Massimo Vignelli, the deeply influential designer and teacher, passed away today at age 83. Emilia Naberezny, a designer for Shutterstock’s Offset brand, worked with Vignelli and offers this reflection on his life.
Today is a sad day for the design community, but Massimo Vignelli wouldn’t have wanted it that way.
Most of us know Massimo as a monumental leader of modernist design. He was known for his iconic work for American Airlines, Bloomingdale’s, and the New York City Subway System and Map. He was an influential member of the global design community and never stopped spreading his knowledge and love of design. He always said, “Design is one,” and thought that if you were a true designer, you could design anything from a fork to an identity system.
Massimo wasn’t a designer — he was design. He lived his life the same way.

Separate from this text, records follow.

Calculated properties

Q: What does PET-OMAD-S (machine-learned potential) give for Mg4NSbCl2 (No. 119) (remark: without LO-TO splitting)?
A: The highest optical phonon frequency at Γ is 656 cm⁻¹.

Task: estimate the optB88-vdW result for TiMoS4 (P-6m2) (on the lattice of WMoS4) (remark: doubtful).
Answer: near-Fermi-level density of states (DOS, window half-width ≈ 0.2 eV) 0.142 states/eV per atom

Task: estimate the PBEsol result for ordered GaP0.75As0.25 (No. 38) (+2.25% uniaxial strain along [100]).
Answer: mean atomic volume 21.0 Å^3/atom

Q: What does PET-OMat-S (machine-learned potential) give for the cobalt boride Co4B3 (No. 15) (-0.5% uniaxial strain along [001])?
A: The energy difference ΔE with respect to the unstrained lattice is 0.169 meV/atom and the stress along the uniaxial loading direction (positive for tension) is -1.357 GPa.

Q: What does PBEsol give for the Fe-Co-Ni compound Fe2CoNi (No. 10) (-2% uniaxial strain along [010])?
A: The unit cell dimension a is 2.414 Å, the unit cell dimension b is 3.852 Å, the unit-cell parameter c is 4.790 Å, the ρ is 8.757 g/cm³, the mean nearest-neighbor separation is 2.396 Å and the shortest Ni nearest-neighbour distance is 2.414 Å.

Task: estimate the PBE result for the copper gallium aluminum oxide Cu2GaAlO4 (No. 12) (-1.5% biaxial strain in the (001) plane).
Answer: longest Ga bond length in the first coordination shell 2.022 Å

Task: estimate the PBE result for ordered Hg0.5Zn0.5Se (No. 156).
Answer: bulk modulus K 47 GPa

Task: estimate the PBEsol result for the indium aluminum gallium oxide InAlGa2O6 (No. 8).
Answer: theoretical VBM–CBM gap 2.06 eV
WC predicts that WSiC2 [R3m, no. 160] has an electronic DOS in a window of about ±0.2 eV centered on the Fermi energy of 0.400 states/eV per atom and an average electron speed at the Fermi level of 3.377 10⁵ m/s.
PBEsol predicts that the α-Fe(110) surface (5.9 Å slab) (remark: doubtful) has an electronic DOS in a window of about ±0.2 eV centered on the Fermi energy of 1.174 states/eV per atom.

Computed values

crystal	symmetry	system	method	mean screening shift of P 2p3/2 [eV]
orthorhombic NiSi3P4	Pmn21	element: P	r²SCAN	0.51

compound; system; method; remark; a_iso(⁶⁷Zn) [MHz]; ⁶⁷Zn hyperfine coupling A_xx (smallest-magnitude principal value) [MHz]; principal value of A(⁶⁷Zn) with the second-largest magnitude [MHz]; largest-magnitude principal component of the zinc-67 hyperfine interaction [MHz]
amorphous indium-zinc oxide (1:1 In:Zn); "Zn atom (neighbours O at 1.94, 1.97, 2.00 and 2.45 Å; H at 1.66 Å; nearest metal Zn at 2.68 Å; 1.66 Å from the defect) at interstitial H (charge 0; as H on metal; nearest metals Zn at 1.7 Å, In at 2.2 Å, Zn at 2.3 Å, In at 2.6 Å and Zn at 2.9 Å)"; DFT (r2SCAN); "a learned potential made the glass; the structure isn't a minimum in HSE06; the isotropic part lacks core polarization; this form is never the stable one in HSE06"; -30.6; -12.9; -29.7; -49.3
Q: What does HSE06 on r2SCAN geometries give for an H on metal at interstitial H (charge -1) in a-InGaZnO4 (cooling rate 270 K/ps) (remark: such values missed their lab check, which had only other elements; a learned potential made the glass; some sites aren't minima in HSE06; some sites include a lasting rearrangement of the glass; most sites probably have a lower form)?
A: The absolute ²H quadrupole coupling constant C_Q, averaged over 32 sites is 0.067 MHz, the ²H nuclear quadrupole coupling constant C_Q (absolute value, minimum over 32 sites) is 0.036 MHz, the maximum magnitude of the ²H quadrupolar coupling constant C_Q over 32 sites is 0.096 MHz, the ²H C_Q magnitude std. dev. (1σ, 32 sites) is 0.015 MHz, the size of the quadrupole coupling C_Q of ²H (mean over the 5 sites where it's bonded to 1 Ga) is 0.077 MHz and the size of the quadrupole coupling C_Q of ²H (mean over the 11 sites where it's bonded to 1 In and 1 Zn) is 0.075 MHz.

I worked with Massimo and Lella Vignelli for just under two years. During that time, Massimo would always give me these short life lessons. He would even cook meals for us during the day. I remember one morning getting to the office and seeing him leave out a carefully drawn visual calendar of the meals we would have together for lunch.

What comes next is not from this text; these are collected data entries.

Simulation summary

Q: What does r²SCAN+rVV10 give for a free-standing (001) film of 12 cation layers cut from polar orthorhombic (Pca21) Hf0.5Zr0.5O2 (polar axis c, Hf and Zr in alternate planes, bare, faces named by its polarization as cut) (remark: not checked against measurements)?
A: The energy of the parent bulk crystal relative to the bulk monoclinic (P21/c) phase is 39.3 meV per cation.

First-principles data

crystal & space group & case & measured & method & calculated band gap E$_g$ [eV] \\
\hline
NiC$_4$O$_4$ & Pa$\bar{3}$, cubic & - & - & GW (G0W0 from r²SCAN) & 6.38 \\
L11 NiCu & R-3m & - & - & DFT-r2SCAN & 0.00 \\
Ca3WO6 & P21/c & - & band gap = 3.6 eV (powder, diffuse reflectance) & DFT-HSE06 & 4.70 \\
Mg$_{31}$RuC$_{48}$ & Cm, monoclinic & - & - & DFT-HSE06 & 1.80 \\
Ca$_2$MnTaO$_6$ & P$\bar{1}$, triclinic & - & - & DFT-HSE06 & 2.99 \\
Pb15CrTe16 & Im-3m & - & - & HSEsol & 0.00 \\
zincblende CuI & - & - & band gap = 2.95 eV (sphalerite, 298 K, direct) & DFT-HSE06 & 2.67 \\
Ca2Bi10O17 & P1 & - & - & DFT-HSE06 & 3.47 \\
W3Ir29 & Pm-3m & no spin & - & DFT-r2SCAN & 0.00 \\
K$_2$PdC$_2$ & P$\bar{3}$m1, trigonal & - & optical gap = 2.55 eV (at the absorption edge's inflection point, at an unstated temperature, by diffuse reflectance, on a powder) & DFT-HSE06 & 2.29 \\
Bi2CuO4 & P4/ncc & - & band gap = 1.7 eV & DFT-PBEsol & 0.49 \\
rhombohedral LaOF & - & - & - & DD-r²SCANH with spin-orbit coupling & 7.22 \\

| compound | case | method | remark | result |
|---|---|---|---|---|
| Si-I | Zn$_{\mathrm{Si}}$–C$_{\mathrm{Si}}$ complex, charge -1, Cs but nearly C3v symmetry, local vibrational mode: the 3rd highest of 3 | PBEsol at r2SCAN's lattice | - | harmonic mode frequency ω (64-site supercell, Brillouin zone sampled at one point) 530 1/cm |
| α-cristobalite SiO2(101) with 4.9 single silanols per nm² | gain peak (mostly the O-H stretch of OH bonded to Si; the higher in wavenumber of 2 such) in the infrared difference spectrum (after less before, reacting groups only, field normal to the surface, 20 cm-1 line width) of the step O-H* + SiH2I2 → O-SiH2I* + HI, 1.6 nm² cell | r2SCAN+rVV10 | such values missed their lab check in r2SCAN+rVV10; the product may have lower forms | harmonic vibrational frequency 3839 1/cm |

Calculated properties

DFT-PBEsol run on MgZn₂O₃ (space group Cmc2₁, No. 36), Cmc21-ordered, unlike-pair fraction 44% finished: ΔE relative to the Cmc21 ordered structure (56% unlike pairs) = 1.363 meV per atom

First-principles data

Formula, Space group, System, Method, Remark, Result
AlCuTa2, I4/mmm, -, DFT (PBEsol), -, ΔE_f -0.1 eV per atom
Rb2PdO2, Cmc21, -, HSE06 hybrid DFT, -, calculated VBM–CBM gap 3.1 eV
ZnCoSr2O2Se2, P3m1, -, r2SCAN+rVV10, not the ground state, directionally averaged hole effective mass (harmonic mean) 0.503 m_0; highest spin moment of any atom 2.330 μ_B
ordered MgZn0.5Cd0.5PtO4, Imm2, uniaxial strain ∥ [010]: -1%, HSE06 hybrid DFT, -, calculated VBM–CBM gap 2.7 eV
ZrSnICl5, P1, -, r2SCAN meta-GGA, -, static dielectric constant 15
TlCaO6I, P312, -, r2SCAN meta-GGA, -, lattice constant a 5.474 Å; c lattice constant 4.896 Å; ρ_calc 6.107 g/cm3; mean nearest-neighbour distance 1.988 Å
MoSr2O5, C2, 6 GPa, DD-PBE0, -, calculated smallest direct gap 5.798 eV
PdCuSr2Ba2O4Se2, I-4m2, -, MACE-MPA-0 (machine-learned potential), -, Θ_D (elastic) 258.9 K
Co3HfB, Pm-3m, -, N12-SX, -, calculated VBM–CBM gap 0.0 eV
Al2SbBi, P-4m2, -, PET-OMAD-S (machine-learned potential), -, V/N 30 Å3/atom
ordered Ge0.25Si0.75, P3m1, -2.4% equibiaxial strain in (0001), ωB97X, -, calculated smallest direct gap 6.120 eV
Sc2IrAg, Fm-3m, on the lattice of Sc2IrCu, LAK, -, calculated VBM–CBM gap 0.0 eV
Ag2SiSTe2, Cmc2_1, -, HSE06 hybrid DFT, -, calculated VBM–CBM gap 1.3 eV
Hf3N2, R3m, -, r2SCAN meta-GGA, -, V/N 14 Å3/atom
ordered CoNiGe0.5Si0.5, P4mm, -, DFT (PBEsol), -, lattice constant a 3.387 Å; c lattice constant 5.923 Å; ρ_calc 8.212 g/cm3; mean nearest-neighbour distance 2.255 Å
CuNiZr4, Cmmm, -, MACE-MPA-0 (machine-learned potential), without LO-TO splitting, top zone-centre optical mode 196 cm^-1
ZnSnSe2, P6_3mc, -, sX-LDA, -, calculated smallest direct gap 0.906 eV; directionally averaged hole effective mass (harmonic mean) 0.352 m_0
SrEuAu2P2, Imm2, -, PET-OMat-S (machine-learned potential), -, V/N 23 Å3/atom
TcBa2H7, Cm, -, HSE06 hybrid DFT, -, calculated smallest direct gap 2.849 eV; directionally averaged hole effective mass (harmonic mean) 4.289 m_0; Hill-averaged shear modulus G_H 14.56 GPa; VRH Young's modulus 38.75 GPa; Poisson's ratio (Voigt–Reuss–Hill average) 0.331; longitudinal sound speed in the polycrystalline material 3.598 km s⁻¹
Mo3Hf, P4/mmm, -, HSE06 hybrid DFT, -, density of states within about 0.2 eV of the Fermi energy 0.597 states/eV per atom; mean Fermi speed 7.105 10⁵ m/s; Hill-averaged shear modulus G_H 64.34 GPa; VRH Young's modulus 176.3 GPa; stiffness matrix element C11 311.7 GPa; stiffness matrix element C12 224.8 GPa
ordered YSi0.75Ge0.25, Cm, -, rev-vdW-DF2, doubtful: it includes the strain energy of another functional's geometry, formation energy referenced to the Cmcm phases of YSi and YGe 5.556 meV/atom
V3NbSc4Si4, I-42m, -, DFT (PBEsol), -, density of states within about 0.4 eV of the Fermi energy 0.828 states/eV per atom; spin polarization around the Fermi energy 0.16 %; highest spin moment of any atom 0.135 μ_B
HgTl2SiSe4, I-42m, -1.5% equibiaxial strain in (100), TPSS, -, calculated smallest direct gap 0.966 eV
K2SCl4, I4/mmm, -, r2SCAN meta-GGA, -, average electron effective mass 0.84 m_0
## β-MoGe2 (space group I4/mmm), Ag substituting for Ge, 1 in 18
PET-OMat-S (machine-learned potential) results
energy of substitution: 1.79 eV

## ordered SnS$_{1.2}$Se$_{0.8}$ (space group Cm, monoclinic), substitutional Al impurity at the Sn site (Al$_{Sn}$) (next to 6 S), 1 in 10
PET-OMat-S+D3(BJ) (machine-learned potential) results
energy of substitution: -0.84 eV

During Massimo’s last days, his family invited admirers to send him letters. I visited Massimo last Friday as he was opening some of these letters, and it was clear he valued each and every one. While I was there, he also visited with students he had taught. I overheard him say, “One of the greatest things you can do is teach.” Even in his last days, he wanted to give back to future generations of designers.
It’s difficult to summarize the life and accomplishments of someone who contributed so much to the world of design. But what inspires me most is that Massimo’s influence has changed design forever. Even though he’s no longer with us, his designs live on.
Tonight, on my subway ride home, I will see elements of his initial Graphic Standards Manual from 1970. I will always remember Massimo as someone who fought for what he believed was right and never accepted any less. I will also remember his kindness, generosity, and great sense of humor.
In my letter to Massimo, I wrote, “You taught me not only the fundamentals of design, but what set good design from bad. You taught me about design passion – what it really meant to live, breathe, and be design.”